_Description of the task_:
Both the line below containing "Ba3O8Sb2 (R-3m), +1.2%" and the line containing "Abbe's number 11", along with every line between them, should be repeated exactly; no other line belongs in the answer.

_Exercise inputs_:
§

DFT-PBE predicts that PbSnSe<sub>2</sub> (R-3m, #166) (cell parameters taken from PbSnS<sub>2</sub>) (remark: without LO-TO splitting) has a maximum zone-center phonon frequency (no LO-TO splitting) of 155 cm⁻¹.
PBE+D3(BJ) gives Ge<sub>2</sub>CO<sub>2</sub> (I-4m2, #119) ((001)-plane biaxial strain: -3%, cell clamped out of plane) (remark: without LO-TO splitting) a maximum zone-center phonon frequency (no LO-TO splitting) of 823 cm⁻¹.
MACE-MPA-0 (machine-learned potential) gives VZnAs (C2, #5) (remark: without LO-TO splitting) a maximum zone-center phonon frequency (no LO-TO splitting) of 230 cm⁻¹.
DFT-PBEsol predicts that layered hexagonal aluminum nitride (P6<sub>3</sub>/mmc, #194) (remark: without LO-TO splitting) has a maximum zone-center phonon frequency (no LO-TO splitting) of 690 cm⁻¹. As measured, AlN (F-43m) has a highest zone-centre phonon of 646 cm⁻¹ (film, infrared spectroscopic ellipsometry).
SevenNet-l3i5 (machine-learned potential) predicts that Ti4W2AlSn (R-3m) (remark: without LO-TO splitting) has a maximum zone-center phonon frequency (no LO-TO splitting) of 333 cm⁻¹.
SevenNet-0+D3(BJ) (machine-learned potential) gives Sr<sub>2</sub>OF<sub>2</sub> (Cmmm, #65) (remark: without LO-TO splitting) a maximum zone-center phonon frequency (no LO-TO splitting) of 486 cm⁻¹.
MACE-MPA-0 (machine-learned potential) predicts that HfNbN<sub>2</sub> (P3m1, #156) (remark: doubtful: it relaxed to a cell whose proportions differ from the given one's by over 8%; without LO-TO splitting) has a maximum zone-center phonon frequency (no LO-TO splitting) of 469 cm⁻¹.
PET-OMat-S (machine-learned potential) predicts that TaZr<sub>2</sub>P<sub>3</sub> (I4/mmm, #139) (remark: without LO-TO splitting) has a maximum zone-center phonon frequency (no LO-TO splitting) of 358 cm⁻¹.
PBE+D3(BJ) gives PbPtS<sub>4</sub> (P-3m1, #164) (remark: without LO-TO splitting) a maximum zone-center phonon frequency (no LO-TO splitting) of 309 cm⁻¹.
DFT (r2SCAN) predicts that B1 indium nitride (remark: without LO-TO splitting) has a maximum zone-center phonon frequency (no LO-TO splitting) of 284 cm⁻¹. Experimentally, InN (F-43m) has a highest zone-centre phonon of 457 cm⁻¹ (film, Raman scattering).
r²SCAN+D3(BJ)-ATM predicts that PAsO4 (Cmcm) (remark: without LO-TO splitting) has a maximum zone-center phonon frequency (no LO-TO splitting) of 1139 cm⁻¹.
PET-MAD-S 1.6 (machine-learned potential) gives NaCl-type scandium bismuthide ([111] axis strained by +1%, remaining dimensions unchanged) (remark: without LO-TO splitting) a maximum zone-center phonon frequency (no LO-TO splitting) of 178 cm⁻¹.
PBE+D4 gives InBP<sub>2</sub> (P-4m2, #115) (remark: without LO-TO splitting) a maximum zone-center phonon frequency (no LO-TO splitting) of 643 cm⁻¹.
DFT-PBEsol gives cadmium telluride (remark: without LO-TO splitting) a maximum zone-center phonon frequency (no LO-TO splitting) of 142 cm⁻¹. When it is measured, the highest zone-centre phonon is 141 cm⁻¹ (Raman scattering).
EAM (force field) gives hcp tantalum (remark: doubtful: it relaxed to a cell whose proportions differ from the given one's by over 8%; without LO-TO splitting) a maximum zone-center phonon frequency (no LO-TO splitting) of 127 cm⁻¹.
SevenNet-0 (machine-learned potential) predicts that HfZrNi6B (P4mm) (remark: without LO-TO splitting) has a maximum zone-center phonon frequency (no LO-TO splitting) of 599 cm⁻¹.
DFT-PBEsol gives YSc<sub>4</sub>N<sub>5</sub> (I4/m, #87) (remark: without LO-TO splitting) a maximum zone-center phonon frequency (no LO-TO splitting) of 566 cm⁻¹.
MACE-MPA-0 (machine-learned potential) gives InScO<sub>3</sub> (R3m, #160) (remark: without LO-TO splitting) a maximum zone-center phonon frequency (no LO-TO splitting) of 613 cm⁻¹.
DFT (r2SCAN) gives SnGe (P6<sub>3</sub>mc, #186) (uniaxial strain ε = +1.6% along [11-20]) (remark: without LO-TO splitting) a maximum zone-center phonon frequency (no LO-TO splitting) of 234 cm⁻¹.
PET-OMat-S (machine-learned potential) gives a sheet of GeSe (+0.75% biaxial strain in its plane) (remark: doubtful: it relaxed to a cell whose proportions differ from the given one's by over 8%; without LO-TO splitting) a maximum zone-center phonon frequency (no LO-TO splitting) of 242 cm⁻¹.
PET-OMat-S (machine-learned potential) predicts that Fe<sub>3</sub>CoNi<sub>2</sub>P<sub>3</sub> (Amm2, #38) (remark: without LO-TO splitting) has a maximum zone-center phonon frequency (no LO-TO splitting) of 427 cm⁻¹.
SevenNet-0 (machine-learned potential) gives CdZnO<sub>2</sub> (P-4m2, #115) (remark: without LO-TO splitting) a maximum zone-center phonon frequency (no LO-TO splitting) of 464 cm⁻¹.
DFT-PBE predicts that 4H-copper (P6<sub>3</sub>/mmc, #194) (remark: without LO-TO splitting) has a maximum zone-center phonon frequency (no LO-TO splitting) of 240 cm⁻¹.
PET-MAD-S 1.6+D3(BJ) (machine-learned potential) predicts that In<sub>2</sub>SeS (P-6m2, #187) (+3% equibiaxial strain in (0001)) (remark: without LO-TO splitting) has a maximum zone-center phonon frequency (no LO-TO splitting) of 262 cm⁻¹.
PET-OMat-S (machine-learned potential) predicts that PdAu<sub>2</sub>InSn (P3m1, #156) (remark: without LO-TO splitting) has a maximum zone-center phonon frequency (no LO-TO splitting) of 151 cm⁻¹.
DFT (LDA) gives hexagonal silver oxide (+4.5% equibiaxial strain in (0001)) (remark: without LO-TO splitting) a maximum zone-center phonon frequency (no LO-TO splitting) of 330 cm⁻¹. Experiment gives unstrained Ag2O (Pn-3m) a highest zone-centre phonon of 540 cm⁻¹ (powder, 300 K, far-infrared absorption).
MACE-MPA-0 (machine-learned potential) predicts that La2RuAlO6 (P4/mmm) (remark: without LO-TO splitting) has a maximum zone-center phonon frequency (no LO-TO splitting) of 727 cm⁻¹.
PET-OMat-S (machine-learned potential) predicts that gallium phosphide (uniaxial strain ε = -1% along [110]) (remark: without LO-TO splitting) has a maximum zone-center phonon frequency (no LO-TO splitting) of 349 cm⁻¹. Experimentally, unstrained GaP (zinc blende, F-43m) has a highest zone-centre phonon of 367.3 cm⁻¹ (300 K, Raman scattering).
PET-OMat-S (machine-learned potential) gives MoVC (P3m1, #156) (remark: without LO-TO splitting) a maximum zone-center phonon frequency (no LO-TO splitting) of 652 cm⁻¹.
DFT-PBEsol gives Al<sub>2</sub>AsSb (P-4m2, #115) (remark: without LO-TO splitting) a maximum zone-center phonon frequency (no LO-TO splitting) of 356 cm⁻¹.
WC gives TaNbC<sub>2</sub> (P4/mmm, #123) (uniaxial strain ε = +1.5% along [110]) (remark: without LO-TO splitting) a maximum zone-center phonon frequency (no LO-TO splitting) of 628 cm⁻¹.
vdW-DF-cx gives antiperovskite Ti<sub>3</sub>InN (uniaxial strain ε = +1.5% along [110]) (remark: without LO-TO splitting) a maximum zone-center phonon frequency (no LO-TO splitting) of 618 cm⁻¹.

Simulation summary

ordered PbS0.25Se0.5Te0.25 (R3m), at 2 GPa by r2SCAN → calculated band gap Eg 0.66 eV
Ba3O8Sb2 (R-3m), +1.2% biaxial strain in the (0001) plane by HSE06 → calculated band gap Eg 4.68 eV
C (Fd-3m), -3% biaxial strain in the (110) plane by TASK → calculated band gap Eg 3.79 eV [observed: unstrained C (diamond, Fd-3m): band gap = 5.5 eV (bulk)]
I6InNa2Y (R3), on the lattice of Na2InBiI6 by LDA → calculated band gap Eg 2.55 eV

Computed values

According to DFT (LDA), Ni4Yb2AsP3 (Amm2) (remark: doubtful: it includes the strain energy of another functional's geometry) has an E_mix (ref. YbNi2P2 and YbNi2As2, both I4/mmm) of 3.958 meV per atom.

First-principles data

* Mg5FeO6 (#12): r2SCAN+U shifted to the HSE06 gap refractive index extrapolated to infinite wavelength 1.78, high-frequency dielectric constant ε_∞ 3.16, n(589 nm) 1.80, long-wavelength Δn 0.011, double refraction for 589 nm light 0.012, Abbe's number 48
* (H3O)HSO4 (#14): r2SCAN+rVV10 shifted to the HSE06 gap refractive index extrapolated to infinite wavelength 1.53, high-frequency dielectric constant ε_∞ 2.34, n(589 nm) 1.54, long-wavelength Δn 0.058, double refraction for 589 nm light 0.059, Abbe's number 90
* La4As2S9 (#60): r2SCAN+rVV10 shifted to the HSE06 gap refractive index extrapolated to infinite wavelength 2.55, high-frequency dielectric constant ε_∞ 6.50, n(589 nm) 2.72, long-wavelength Δn 0.062, double refraction for 589 nm light 0.059, Abbe's number 11
* Ac2TcO6 (#14): r2SCAN shifted to the HSE06 gap refractive index extrapolated to infinite wavelength 2.43, high-frequency dielectric constant ε_∞ 5.91, n(589 nm) 1.74, long-wavelength Δn 0.253, double refraction for 589 nm light 0.570, optical absorption edge at 1 μm⁻¹ (direct transitions only) 1.39 eV
* Ba3Ti2VO8 (#164): r2SCAN+U shifted to the HSE06 gap refractive index extrapolated to infinite wavelength 2.05, high-frequency dielectric constant ε_∞ 4.18, n(589 nm) 2.13, long-wavelength Δn 0.073, double refraction for 589 nm light 0.065, Abbe's number 14
* NdC6N9 (#63): r2SCAN shifted to the HSE06 gap refractive index extrapolated to infinite wavelength 1.80, high-frequency dielectric constant ε_∞ 3.23, n(589 nm) 1.83, long-wavelength Δn 0.583, double refraction for 589 nm light 0.632, Abbe's number 30
* ZrNb3O6 (#148): r2SCAN shifted to the HSE06 gap refractive index extrapolated to infinite wavelength 2.67, high-frequency dielectric constant ε_∞ 7.15, n(589 nm) 3.06, long-wavelength Δn 0.035, double refraction for 589 nm light 0.081, optical absorption edge at 1 μm⁻¹ (direct transitions only) 2.18 eV
* CsLiSnS2 (C2/m): r2SCAN+rVV10 shifted to the HSE06 gap refractive index extrapolated to infinite wavelength 2.31, high-frequency dielectric constant ε_∞ 5.33, n(589 nm) 2.51, long-wavelength Δn 0.319, double refraction for 589 nm light 0.492, optical absorption edge at 1 μm⁻¹ (direct transitions only) 2.72 eV
* Ti2OsPtSb2 (#122): r2SCAN shifted to the HSE06 gap refractive index extrapolated to infinite wavelength 3.97, high-frequency dielectric constant ε_∞ 15.7, n(589 nm) 5.31, long-wavelength Δn 0.003, double refraction for 589 nm light 0.034, optical absorption edge at 1 μm⁻¹ (direct transitions only) 1.95 eV
* KNiPS4 (P42/mnm): r2SCAN+rVV10 shifted to the HSE06 gap refractive index extrapolated to infinite wavelength 2.02, high-frequency dielectric constant ε_∞ 4.06, n(589 nm) 2.09, long-wavelength Δn 0.169, double refraction for 589 nm light 0.201, Abbe's number 17
* Tl2Y2Te3S (#156): r2SCAN+rVV10 shifted to the HSE06 gap refractive index extrapolated to infinite wavelength 2.90, high-frequency dielectric constant ε_∞ 8.39, n(589 nm) 3.28, long-wavelength Δn 0.118, double refraction for 589 nm light 0.126, optical absorption edge at 1 μm⁻¹ (direct transitions only) 2.69 eV
* Mg2Te3O8 (C2/c): r2SCAN shifted to the HSE06 gap refractive index extrapolated to infinite wavelength 1.95, high-frequency dielectric constant ε_∞ 3.78, n(589 nm) 1.99, long-wavelength Δn 0.137, double refraction for 589 nm light 0.154, Abbe's number 28
* Ba2Cu(AsO4)2 (#2): r2SCAN shifted to the HSE06 gap refractive index extrapolated to infinite wavelength 1.75, high-frequency dielectric constant ε_∞ 3.06, n(589 nm) 1.77, long-wavelength Δn 0.068, double refraction for 589 nm light 0.075, Abbe's number 48
* Sr5VN5 (#57): r2SCAN shifted to the HSE06 gap refractive index extrapolated to infinite wavelength 2.39, high-frequency dielectric constant ε_∞ 5.73, n(589 nm) 2.60, long-wavelength Δn 0.041, double refraction for 589 nm light 0.049, optical absorption edge at 1 μm⁻¹ (direct transitions only) 2.73 eV
* Bi2TeSCl2 (#156): r2SCAN shifted to the HSE06 gap + SOC refractive index extrapolated to infinite wavelength 3.08, high-frequency dielectric constant ε_∞ 9.48, n(589 nm) 3.31, long-wavelength Δn 0.504, double refraction for 589 nm light 0.492, optical absorption edge at 1 μm⁻¹ (direct transitions only) 0.74 eV
* NaLaOsH6 (#216): r2SCAN shifted to the HSE06 gap refractive index extrapolated to infinite wavelength 2.20, high-frequency dielectric constant ε_∞ 4.86, n(589 nm) 2.28, Abbe's number 21, optical absorption edge at 1 μm⁻¹ (direct transitions only) 4.00 eV, calculated excess of the optical onset over the energy gap 0.27 eV
* PbHS (#14): r2SCAN+rVV10 shifted to the HSE06 gap refractive index extrapolated to infinite wavelength 2.76, high-frequency dielectric constant ε_∞ 7.63, n(589 nm) 3.20, long-wavelength Δn 0.556, double refraction for 589 nm light 0.946, optical absorption edge at 1 μm⁻¹ (direct transitions only) 2.42 eV
* C3H2Cl3N3 (#14): r2SCAN+rVV10 shifted to the HSE06 gap refractive index extrapolated to infinite wavelength 1.78, high-frequency dielectric constant ε_∞ 3.18, n(589 nm) 1.82, long-wavelength Δn 0.240, double refraction for 589 nm light 0.274, Abbe's number 29
* Zn(VO)2(PO4)2 (#43): r2SCAN+U shifted to the HSE06 gap refractive index extrapolated to infinite wavelength 1.98, high-frequency dielectric constant ε_∞ 3.94, n(589 nm) 2.04, long-wavelength Δn 0.221, double refraction for 589 nm light 0.250, Abbe's number 24
* C24H20N2O10 (#1): r2SCAN+rVV10 shifted to the HSE06 gap refractive index extrapolated to infinite wavelength 1.79, high-frequency dielectric constant ε_∞ 3.20, n(589 nm) 1.86, long-wavelength Δn 0.488, double refraction for 589 nm light 0.584, Abbe's number 14
* C11H11ClNO5Re (#7): r2SCAN+rVV10 shifted to the HSE06 gap refractive index extrapolated to infinite wavelength 1.83, high-frequency dielectric constant ε_∞ 3.37, n(589 nm) 1.89, long-wavelength Δn 0.107, double refraction for 589 nm light 0.124, Abbe's number 20
* Na2MgBr4 (Cmmm): r2SCAN+rVV10 shifted to the HSE06 gap refractive index extrapolated to infinite wavelength 1.72, high-frequency dielectric constant ε_∞ 2.94, n(589 nm) 1.74, long-wavelength Δn 0.014, double refraction for 589 nm light 0.015, Abbe's number 37
* SiAs4Se8 (#216): r2SCAN+rVV10 shifted to the HSE06 gap refractive index extrapolated to infinite wavelength 3.71, high-frequency dielectric constant ε_∞ 13.8, n(589 nm) 4.87, optical absorption edge at 1 μm⁻¹ (direct transitions only) 1.76 eV, calculated excess of the optical onset over the energy gap 0.73 eV, optical absorption edge at 10 μm⁻¹ (direct transitions only) 1.98 eV
* Ag2ZnSnS4 (#82): r2SCAN shifted to the HSE06 gap refractive index extrapolated to infinite wavelength 2.51, high-frequency dielectric constant ε_∞ 6.29, n(589 nm) 2.79, long-wavelength Δn 0.030, double refraction for 589 nm light 0.124, optical absorption edge at 1 μm⁻¹ (direct transitions only) 1.74 eV
* eight-layer shifted hexagonal perovskite Ba8CoNb6O24: r2SCAN+U shifted to the HSE06 gap refractive index extrapolated to infinite wavelength 2.16, high-frequency dielectric constant ε_∞ 4.66, n(589 nm) 2.22, long-wavelength Δn 0.070, double refraction for 589 nm light 0.076, Abbe's number 24
* SrCa3Mn2O8 (#99): r2SCAN+U shifted to the HSE06 gap refractive index extrapolated to infinite wavelength 2.20, high-frequency dielectric constant ε_∞ 4.84, n(589 nm) 2.32, long-wavelength Δn 0.023, double refraction for 589 nm light 0.008, optical absorption edge at 1 μm⁻¹ (direct transitions only) 2.75 eV
* La2ZnPtO6 (#148): r2SCAN shifted to the HSE06 gap refractive index extrapolated to infinite wavelength 2.30, high-frequency dielectric constant ε_∞ 5.29, n(589 nm) 2.38, long-wavelength Δn 0.075, double refraction for 589 nm light 0.081, Abbe's number 22
* RbRe2O2F9 (#13): r2SCAN+rVV10 shifted to the HSE06 gap refractive index extrapolated to infinite wavelength 1.68, high-frequency dielectric constant ε_∞ 2.81, n(589 nm) 1.70, long-wavelength Δn 0.122, double refraction for 589 nm light 0.130, Abbe's number 40
* BiPuCl6 (#148): r2SCAN+rVV10 shifted to the HSE06 gap refractive index extrapolated to infinite wavelength 1.88, high-frequency dielectric constant ε_∞ 3.53, n(589 nm) 1.92, long-wavelength Δn 0.013, double refraction for 589 nm light 0.016, Abbe's number 33
* La4O4S3 (#38): r2SCAN shifted to the HSE06 gap refractive index extrapolated to infinite wavelength 2.27, high-frequency dielectric constant ε_∞ 5.14, n(589 nm) 2.37, long-wavelength Δn 0.340, double refraction for 589 nm light 0.447, Abbe's number 16
* Cs2PaU2S6 (#12): r2SCAN+rVV10 shifted to the HSE06 gap refractive index extrapolated to infinite wavelength 2.96, high-frequency dielectric constant ε_∞ 8.76, n(589 nm) 1.98, long-wavelength Δn 1.137, double refraction for 589 nm light 0.401, optical absorption edge at 1 μm⁻¹ (direct transitions only) 0.86 eV
* C20H26Cl4F2N8P4 (#2): r2SCAN+rVV10 shifted to the HSE06 gap refractive index extrapolated to infinite wavelength 1.73, high-frequency dielectric constant ε_∞ 3.00, n(589 nm) 1.76, long-wavelength Δn 0.142, double refraction for 589 nm light 0.158, Abbe's number 36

§

_Answer to the problem_:
Ba3O8Sb2 (R-3m), +1.2% biaxial strain in the (0001) plane by HSE06 → calculated band gap Eg 4.68 eV
C (Fd-3m), -3% biaxial strain in the (110) plane by TASK → calculated band gap Eg 3.79 eV [observed: unstrained C (diamond, Fd-3m): band gap = 5.5 eV (bulk)]
I6InNa2Y (R3), on the lattice of Na2InBiI6 by LDA → calculated band gap Eg 2.55 eV

Computed values

According to DFT (LDA), Ni4Yb2AsP3 (Amm2) (remark: doubtful: it includes the strain energy of another functional's geometry) has an E_mix (ref. YbNi2P2 and YbNi2As2, both I4/mmm) of 3.958 meV per atom.

First-principles data

* Mg5FeO6 (#12): r2SCAN+U shifted to the HSE06 gap refractive index extrapolated to infinite wavelength 1.78, high-frequency dielectric constant ε_∞ 3.16, n(589 nm) 1.80, long-wavelength Δn 0.011, double refraction for 589 nm light 0.012, Abbe's number 48
* (H3O)HSO4 (#14): r2SCAN+rVV10 shifted to the HSE06 gap refractive index extrapolated to infinite wavelength 1.53, high-frequency dielectric constant ε_∞ 2.34, n(589 nm) 1.54, long-wavelength Δn 0.058, double refraction for 589 nm light 0.059, Abbe's number 90
* La4As2S9 (#60): r2SCAN+rVV10 shifted to the HSE06 gap refractive index extrapolated to infinite wavelength 2.55, high-frequency dielectric constant ε_∞ 6.50, n(589 nm) 2.72, long-wavelength Δn 0.062, double refraction for 589 nm light 0.059, Abbe's number 11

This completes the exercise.